Perfect is the enemy of good.
I will explain.
Imagine a line graph for any large software project you have worked on (Must be all new development, not a 2.0 or 3.0), where "Benefit" is the vertical axis and "Time" is the Horizontal Axis.
Think about the features and the order you did them in. Unless you are into Big Design Up Front, I'm guessing most of the projects look very similar - the benefit level steadily increased until it hit a certain point, then continued to increase but at a slower and slower rate.
In Math terms, the graph hit an "inflexction point" - a point at which the rate of increase began to go down. In physics terms, if benefit is speed, then there was a point where speed continued to increase, but acceleration started to decrease.
What does all this mean?
Well, imagine a typical software project - developing a complex Graphical User Interface.
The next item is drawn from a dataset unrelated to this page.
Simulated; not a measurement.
{"formula": "BaTiS3", "space_group": "Cc", "property": "refractive index and optical absorption", "method": {"name": "r²SCAN by independent particles, moved to HSE06's gap, without excitons, local fields, phonons or spin–orbit coupling", "program": "dft", "known_error": "In our tests on 54 crystals with direct gaps over 1.2 eV, it missed the refractive index measured below the gap by 3% on average, while Abbe numbers were about a quarter too high, and absorption near the edge was often only half the measured."}, "notes": ["The onsets share the error of HSE06's gap. In our tests on 150 semiconductors to which it gave 1 to 4 eV, HSE06 missed the measured gap by 0.3 eV on average, and was up to about 1 eV too narrow in ionic ones."], "structure": {"cell": {"a": 6.837, "b": 11.795, "c": 5.933, "beta": 97.62}, "sites": [["Ba", "4a", 0, 0.1708, 0], ["Ti", "4a", 0.0072, 0.4777, 0.7136], ["S", "4a", 0.0043, 0.324, 0.4917], ["S", "4a", 0.2522, 0.4251, 0.0352], ["S", "4a", 0.2633, 0.0747, 0.4579]], "relaxed_in": "r²SCAN", "starting_structure": "a calculated one from the Alexandria database"}, "values": {"refractive_index_at_long_wavelengths": 2.83, "electronic_permittivity": 8.03, "refractive_index_at_589_nm": 3.12, "refractive_index_at_589_nm_by_polarisation": {"at 46° from a": 2.92, "along b": 2.98, "at 38° from c": 3.49}, "birefringence_at_long_wavelengths": 0.355, "birefringence_at_589_nm": 0.573, "abbe_number": null, "onset_of_direct_absorption_at_1_per_μm_eV": 1.55, "onset_above_band_gap_eV": 0.37, "onset_of_direct_absorption_at_10_per_μm_eV": 1.87, "direct_absorption_at_589_nm_per_μm": 20, "efficiency_of_an_ideal_solar_cell_0.5_μm_thick_by_direct_absorption_percent": 23.1}, "measured": ["Measured on BaTiS3 (P63/mmc): refractive index 3.37 (along c, polarised FTIR with ellipsometry).", "Measured on BaTiS3 (P63/mmc): refractive index 2.61 (in the basal plane, polarised FTIR with ellipsometry).", "Measured on BaTiS3 (P63cm): size of the birefringence 0.8 (at 4000 nm, polarised FTIR reflectance with ellipsometry).", "Measured on BaTiS3 (hexagonal, P63cm): size of the birefringence 0.76 (single crystal, maximum value)."], "ground_state": {"method": "r²SCAN", "program": "dft", "energy_above_hull_meV_per_atom": 0, "magnetic_order": "none"}, "notes_on_the_results": {"notes": ["Every transition is moved up by 0.53 eV, which makes the least direct gap 1.19 eV, as in HSE06. That is also its band gap.", "The transition across r²SCAN's least direct gap, at Γ, is weak: its Kane energy 2|p|²/m is 0.01 eV, as a mean over polarisations. The first transition at that point whose mean Kane energy is 1 eV or more lies 1.94 eV higher.", "Direct absorption that is under 1 per μm, but can still matter in a thick piece, begins at the least direct gap of 1.19 eV.", "Some polarisation reaches 1 per μm at 1.52 eV, and at 1.67 eV all of them do, a spread of 0.15 eV. The first polarisation lies at 31° from a and the last at 33° from c, 80° apart.", "Up to 8 eV, the mean ε₂, smoothed, has peaks of 5.3 at 2.1 eV, 7.3 at 2.9 eV, 7.5 at 4.7 eV and 6.3 at 6.5 eV.", "Light of 589 nm lies above the direct gap, so the index there is the real part of a complex one, which we haven't tested and which can change fast with the wavelength. The mean index doesn't rise from 656 nm to 486, where it is 3.54 and 3.35, so it has no Abbe number.", "Sunlight (AM1.5G) offers 40.6 mA/cm² above the band gap of 1.19 eV, of which a film 500 nm thick on a mirror, with no reflection at its front, absorbs 28.3. With only the radiative loss of a perfect absorber with that gap, a film's efficiency would be 23.1%.", "The remaining notes are on the crystal's structure and ground state.", "At its size, the gap in r²SCAN is typically 20 to 40% too narrow, by our tests, and can be under half the real one."]}, "run_times": {"this_property": ["HSE06 single point with band energies (10 atoms, 80 k-points, bands at 3 k-points): 47 s on 16 vCPUs (AMD EPYC).", "r²SCAN single point with independent-particle optics, 2 runs (10 atoms, 150 k-points): 46 s (1 k-point for the optics, 36 empty bands) and 12 min (65 empty bands) on 4 vCPUs (AMD EPYC).", "Together these used 65 vCPU-minutes."]}}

At some point, someone is going to realize that the GUI is intimidating and complex, and getting worse as you add features. They will suggest a "Basic" and "Advanced" Interface View.
At which point someone says "Why not let the user customize the view?"
Except that they might want to switch between views quickly - so the programmers talk about a "Templating" system.
So then some designers have to go design a half-dozen templates - then the arguements become:
-> Which templates should ship with the system?
-> Once that's done, arguments erupt about tiny details of those templates, and what they should be called.
-> Which template should be the default?
-> Arguments about the usability of the templating system ...
All of a sudden, people are spending 20 hours a week in meetings, and nothing is getting done.
What's going on here?
Simply put, the project hit it's inflection point. The features grew to the point where the needs of the customer base diverged - so custom feature for person X was different than what person Y needed.
At this point, the decision maker faces a tough choice:
1) Split the project into multiple, less profitable, customization projects, or
2) Pick a customer base as a "favorite" and do it the way they want, or
3) Choose not to decide and ignore the issue, or
4) Cut controversial functionality.
If you realize you've hit the inflection point, it may be worth your while to consider option 4.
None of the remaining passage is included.